The air smelled like burning trash and gas from generators.
“It’s almost like we are going back to village life,” Udoh joked.
Recently, he said, the government sold a town water tower to a Chinese
businessman who has connected pipes and meters to the apartments, but few
residents have signed on.
“We don’t trust it,” Udoh said, explaining that people are afraid that
the man will jack up prices. “It’s too good to be true.”
Udoh opened a heavy iron gate that surrounds his apartment like a cage.
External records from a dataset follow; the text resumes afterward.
DFT results

La2Al3Ge4 in Cmce, interstitial H; r2SCAN; binding energy of one added H atom: -0.54 eV; volume that one added H atom takes up: 3.5 Å³; change of the cell's net moment with one H atom added: 0.00 μB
Q: What does WC give for tetragonal ordered Mg0.4Hg0.6Te in I-4m2 (remark: doubtful: the gap is so narrow that the bands may be inverted)?
A: The hole conductivity effective mass (directional harmonic mean) is 0.072 m_e.

Q: What does DFT-r2SCAN give for cubic Co4P6N12S in I-43m (remark: not the ground state; doubtful)?
A: The hole conductivity effective mass (directional harmonic mean) is 6.914 m_e.

Task: estimate the WC result for tetragonal ZnBe4Te5 in I-4m2.
Answer: hole conductivity effective mass (directional harmonic mean) 0.288 m_e

Task: estimate the LDA+U result for orthorhombic ordered Li4Sn0.5Ge0.5O4 in Amm2.
Answer: hole conductivity effective mass (directional harmonic mean) 1.488 m_e

Q: What does TPSS give for rhombohedral InLaSeTe in R3m?
A: The hole conductivity effective mass (directional harmonic mean) is 0.259 m_e.

Task: estimate the DFT (LDA) result for rhombohedral ZnCaAsI in R-3m (sheared by +3.6% between the [1-100] and [0001] axes).
Answer: hole conductivity effective mass (directional harmonic mean) 0.278 m_e, E(ε) − E(0) 0.837 meV/atom and shear component of the stress tensor 0.244 GPa

Q: What does DFT-r2SCAN give for monoclinic Cd2AgCu3Si2S8 in C2?
A: The hole conductivity effective mass (directional harmonic mean) is 0.653 m_e.

Q: What does DFT-PBEsol give for orthorhombic Al2SnO4 in Cmcm?
A: The hole conductivity effective mass (directional harmonic mean) is 0.632 m_e.

Q: What does rev-vdW-DF2 give for hexagonal BP in P6_3/mmc ((0001) in-plane biaxial strain of +1.5%, no out-of-plane cell relaxation)?
A: The hole conductivity effective mass (directional harmonic mean) is 0.356 m_e, the E(ε) − E(0) is 10.89 meV/atom and the average in-plane stress (σxx + σyy)/2 (tensile > 0) is 6.595 GPa.

Q: What does DFT-PBEsol give for rhombohedral ordered Ga0.2Al0.8P0.2As0.8 in R3m (sheared by +2.25% between the [1-100] and [11-20] axes)?
A: The hole conductivity effective mass (directional harmonic mean) is 0.216 m_e, the E(ε) − E(0) is 1.608 meV/atom and the shear component of the stress tensor is 1.020 GPa.

Q: What does DFT-PBEsol give for rhombohedral ordered Mg0.4Hg0.2Zn0.4Se in R3m?
A: The hole conductivity effective mass (directional harmonic mean) is 0.240 m_e.

Q: What does rev-vdW-DF2 give for hexagonal Sb2Si3S9 in P6_3/m ((0001) in-plane biaxial strain of +2%, no out-of-plane cell relaxation)?
A: The hole conductivity effective mass (directional harmonic mean) is 1.872 m_e, the E(ε) − E(0) is 3.518 meV/atom and the average in-plane stress (σxx + σyy)/2 (tensile > 0) is 1.129 GPa.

Calculated properties

An O atom (bonded to 3 In and 1 Zn; 3.89 Å from the defect) at an O vacancy holding one H (charge +1; as H on metal; the missing O was bonded to 4 In; nearest metals In at 2.2 Å, In at 2.3 Å, In at 2.5 Å, In at 2.7 Å and Zn at 2.9 Å) in amorphous In-Zn oxide (In:Zn = 5:1) was studied in DFT (r2SCAN) (remark: not checked against measurements; a learned potential made the glass; without the cell's charged background, about 0.2 eV higher per unit of positive charge; with the core hole its sign may differ), where its initial-state O 1s binding-energy shift (relative to its element's mean in the defect-free film) equals -0.53 eV and its initial-state O 1s binding-energy shift (relative to the same atom without the defect) equals -0.03 eV. thermal ALD of NiSi on Ni/Si-terminated NiSi(111) from NiCp2, then SiCl4, then H2 (doses: 10 Pa for 2 s then 100 Pa for 10 s then 100 Pa for 10 s, with 5 s purges) was studied in a mean-field microkinetic model on rev-vdW-DF2 (worse than guessing on published processes) (remark: this model missed its lab check; the model has no sink for the precursor's carbon, so any that stays limits growth; no growth of NiSi; that may be false, as this functional puts deposition too far uphill), where its net Ni growth per cycle (100 °C) equals 0.00 atoms/nm² and its net Si growth per cycle (100 °C) equals 0.00 atoms/nm². Within RPBE ΔSCF on r2SCAN+rVV10 geometries, a surface W atom (bonded to H and 10 W; level with the adsorbate-free surface's top heavy atom; one of 4 alike) beside reacted H2S (split into S (on W) and 2 × H (on W)) on bare W(110) surface (adsorbate coverage of 0.88 per nm²) (remark: its lab check passed, but had no case like this; other products may be lower) is found to have a core-level W 4f7/2 binding energy (from the Fermi level, calibrated to one measured line) of 31.20 eV and a core-level W 4f7/2 binding-energy shift (relative to the substrate's own line) of -0.19 eV. the ruthenium–osmium neutral-atom pair in isolation (lowest electronic state found, relative to the separated-atom limit) was studied in scalar-relativistic ωB97M-V (remark: not checked against measurements), where its interaction energy (0.4 Å apart) equals 7581.8 eV, its interaction energy (0.45 Å apart) equals 5260.1 eV, its interaction energy (0.5 Å apart) equals 3716.8 eV, its interaction energy (0.6 Å apart) equals 2001.3 eV, its interaction energy (0.7 Å apart) equals 1146.4 eV and its interaction energy (0.8 Å apart) equals 667.4 eV.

PBEsol predicts that Lu$_4$RuAuAg$_2$ [#166] has a density of states within about 0.2 eV of the Fermi level of 0.540 states/eV per atom.
PBEsol gives a two-dimensional (2D) nanosheet of gallium monosulfide (in-plane strain: -1.5%, biaxial) an energy relative to the unstrained cell of 4.341 meV/atom and a mean in-plane stress, positive in tension of -1.714 N/m.
r2SCAN gives In2ScAlN4 [Cm] (+2% uniaxial strain along [100]) a lattice constant a of 12.71 Å, a lattice constant b of 3.396 Å, a lattice constant c of 5.920 Å, a density of 5.290 g/cm³, a mean distance to the nearest neighbour of 2.017 Å and a shortest distance from Sc to its first shell of neighbours of 2.056 Å.
PBEsol predicts that Ga$_2$AlN$_3$ [#119] ([100]–[001] shear strain: +3%) (remark: without LO-TO splitting) has a highest zone-center phonon frequency of 734 cm⁻¹.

He’d installed it to ward off thieves, whom residents now deal with “jungle
justice” style, he said, because the police usually handle robbers by taking a
cut of the bounty and releasing them.
Recently, he and other residents chased a robber through the courtyard,
caught him and began beating him until Udoh recognized the man, he said.
“He
was from my class,” he said. “I told people, ‘Beat him, but don’t kill him.’ I
think I saved his life. Really, he was just trying to get something to eat.”
Udoh
walked into his apartment, which was dark and hot in the late afternoon.
“Hi,
Mom,” he said to his mother, who was sitting on a couch she bought around 1983.
Gloria Udoh said she remembered watching Festac ’77 on television, marveling at
the dancers and singers.
“It
was something that made us so proud,” she said. “By then, everything was okay.
This place was like a foreign country.”
Gloria
said she has started storing rice and water for Election Day, when residents of
Festac — a melting pot of tribes — usually lock their doors and stay inside.
Victor said whatever election violence may erupt will have more to do with a
power struggle among greedy elites and their proxies than any kind of hatred
among neighbors, who are too exhausted to care.
“For
years they have left us . . .”
Gloria was saying about Nigeria’s leaders, and just then there
was a click, and then quiet. The buzzing stopped.
“Oh,”
Victor said, looking up, surprised. “They have brought the light.”
A
ceiling fan began whirring. The television blinked on. A newscaster started
talking about the election and an army operation against Boko
Haram in the northeast, all of which seemed to exist on another planet.
A
few minutes later, the power blinked off again, and the buzzing resumed.